5. 6. Appellant’s fourth objection rests on the proposition that the said act of 1907, under which appellee organized, is void because it is special legislation in conflict with §13, Art. 11, of our Constitution which prohibits the creation of corporations, other than banking, by special acts. We are of the opinion that the point is not well taken. Thomson v. Indiana Union Traction Co. (1915), 183 Ind. 690, 110 N. E. 121. It is also contended by the fifth objection, that the act is void because it grants privileges to one class of citizens which are, on the same terms, withheld from others, in violation of §23, Art. 1, of the Constitution of Indiana. It is said that the act of 1867 authorizing the incorporation of hydraulic companies limits their power of appropriation to a specified number of acres (§4595 Burns 1914, Acts 1905 p. 81), while the act of 1907 places no limit on the amount of land that may be appropriated. There is no conflict, for the sufficient reason that the terms of the two acts reveal such differences as to preclude any application of the constitutional provision. Whether it would apply if one legislature might see fit to enlarge the .power of appropriation given to companies engaged in a specified public service over what a previous General Assembly had granted to like corporations, we do not consider.
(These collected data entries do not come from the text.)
{"formula": "AlSb (001)–ScNiGa₂ interface", "xc": "ML-r2SCAN meta-GGA", "interface energy per unit area [J/m2]": 0.68}
{"formula": "non-crystalline B₁₆Fe₄₈Ni₁₆Si₂₀", "xc": "ML-r2SCAN meta-GGA", "remark": "a learned potential made the glass", "mass per unit volume [g/cc]": 6.86}
{"formula": "TiMnNiAl", "sg": "No. 216", "xc": "ML-r2SCAN meta-GGA", "modulus of rigidity (G) [GPa]": 125}
{"formula": "BaNaLiTaS₄", "sg": "No. 194", "xc": "ML-r2SCAN+rVV10", "estimated electronic band gap [eV]": 0.00}
{"formula": "Sb₂S₃ (100) (Pnma) contacted by Hf₂S (0001) (P6₃/mmc)", "xc": "ML-r2SCAN+rVV10 with HSE06 band edges", "remark": "this method failed a lab check", "Schottky barrier height for electrons [eV]": 0.81}
{"formula": "glassy Te₀.₇₇Si₀.₂₃O₂", "xc": "ML-r2SCAN with HSE06's shift", "remark": "a learned potential made the glass; this method failed a lab check", "estimated E_g (Tauc) [eV]": 3.65}
{"formula": "Ca₃Al₂P₄ (101̄)", "sg": "No. 15", "xc": "ML-r2SCAN+rVV10", "ionization energy [eV]": 4.35}
{"formula": "(ZnO)0.877(In2O3)0.07(SnO2)0.053 glass", "xc": "ML-r2SCAN+rVV10", "remark": "a learned potential made the glass", "E_form [eV/atom]": -1.59}
{"formula": "ThSn (111)", "sg": "No. 63", "xc": "ML-r2SCAN meta-GGA", "work function Φ [eV]": 3.70}
{"formula": "Ca₂NiB₆O₁₂", "sg": "No. 148", "xc": "ML-r2SCAN meta-GGA", "ion-clamped dielectric constant": 2.92}
{"formula": "R-3c AlF3(01-12) on Pm-3m LaAlO3(110)", "xc": "ML-r2SCAN+rVV10 with HSE06 band edges", "E_v(AlF₃) - E_v(LaAlO₃) [eV]": -3.39}
{"formula": "interface of Sn₀.₁₂₅Ge₀.₈₇₅ with In₀.₀₆₂₅Al₀.₃₁₂₅Ga₀.₆₂₅As₀.₈₇₅P₀.₁₂₅ on Si₀.₂₅Ge₀.₇₅(001)", "xc": "ML-HSE06 with spin–orbit coupling", "remark": "this method failed a lab check", "E_c(In₀.₀₆₂₅Al₀.₃₁₂₅Ga₀.₆₂₅As₀.₈₇₅P₀.₁₂₅) - E_c(Ge₀.₈₇₅Sn₀.₁₂₅) [eV]": 0.29}
{"formula": "Sn dissolved in Co (hcp) at 450 K", "xc": "ML-r2SCAN meta-GGA", "free energy of grain boundary segregation [eV]": -0.58}
{"formula": "RhTe₂/SnS monolayer", "xc": "ML-r2SCAN+rVV10 with HSE06 band edges", "remark": "this method failed a lab check", "Schottky barrier height for electrons [eV]": 1.53}
{"formula": "La₂MgPt₂Al₃", "sg": "No. 8", "xc": "ML-r2SCAN meta-GGA", "modulus of rigidity (G) [GPa]": 38.1}
{"formula": "Y2Mg4Mn3V3Sn8", "sg": "Pmn21", "xc": "ML-r2SCAN meta-GGA", "formation enthalpy [eV/atom]": -0.30}
{"formula": "Sr₄ZnGa₂Ag₂Ge₅ (001)", "sg": "No. 11", "xc": "ML-r2SCAN meta-GGA", "work function Φ [eV]": 3.18}
{"formula": "film of Ga₂Te₅ (100) (I4/m) on Ca₅P₃O₁₂F (0001) (P6₃/m)", "xc": "ML-r2SCAN+rVV10 with HSE06 band edges", "E_v(Ga₂Te₅) - E_v(Ca₅P₃O₁₂F) [eV]": 1.46}
{"formula": "Sc₂Cu₂Bi (211)", "sg": "No. 127", "xc": "ML-r2SCAN meta-GGA", "adsorption energy E_ads of H at the r2SCAN level [eV]": -0.90}
{"formula": "a-Lu₀.₇In₀.₃O₁.₀₉P₀.₂₇/GaN interface", "xc": "ML-r2SCAN with hybrid band edges", "remark": "a learned potential made the glass; this method failed a lab check", "E_c(Lu₀.₇In₀.₃O₁.₀₉P₀.₂₇) - E_c(GaN) [eV]": 0.29}
{"formula": "YNMO", "sg": "No. 14", "xc": "ML-r2SCAN+U", "remark": "without LO-TO splitting", "top zone-centre optical mode [cm-1]": 643}
{"formula": "C32H20Br4Cu2N2O8", "sg": "C2/m", "xc": "ML-r2SCAN+rVV10", "modulus of rigidity (G) [GPa]": 6.4}
{"formula": "SrPdNi (001)", "sg": "No. 74", "xc": "ML-r2SCAN meta-GGA", "work function Φ [eV]": 2.80}
{"formula": "Co₂₀Ga₃B₆", "sg": "No. 225", "case": "v_B⁰ defect, B-rich", "xc": "ML-r2SCAN meta-GGA", "formation energy [eV]": 1.46}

The record contains no reversible error. Judgment affirmed.

Note. — Reported in 111 N. E. 308. As to proceedings to condemn *376land for a public use, see 22 Am. St. 49. On the generation of electricity for sale for the purpose of power as a public purpose, see 2 L. R. A. (N. S.) 842; 19 L. R. A. (N.S.) 725. On the taking of property for generation and diffusion of electric energy as public use, see 22 L. R. A. (N. S.) 136. As to the power of electric light and power companies to exercise the right of eminent domain, see 5 Ann. Cas. 531; 7 Ann. Cas. 760; 14 Ann. Cas. 904, 21 Ann. Cas. 364; Ann. Cas. 1912 D 1004. As to what constitutes public use for which property may be taken by eminent domain, see 2 Ann. Cas. 50; 14 Ann. Cas. 903; Ann. Cas. 1912 D 1002. See, also, under (1) 15 Cyc 859; (2) 15 Cyc 955; (3) 15 Cyc 855; (4) 15 Cyc 570, 851; (5) 36 Cyc 987, 999.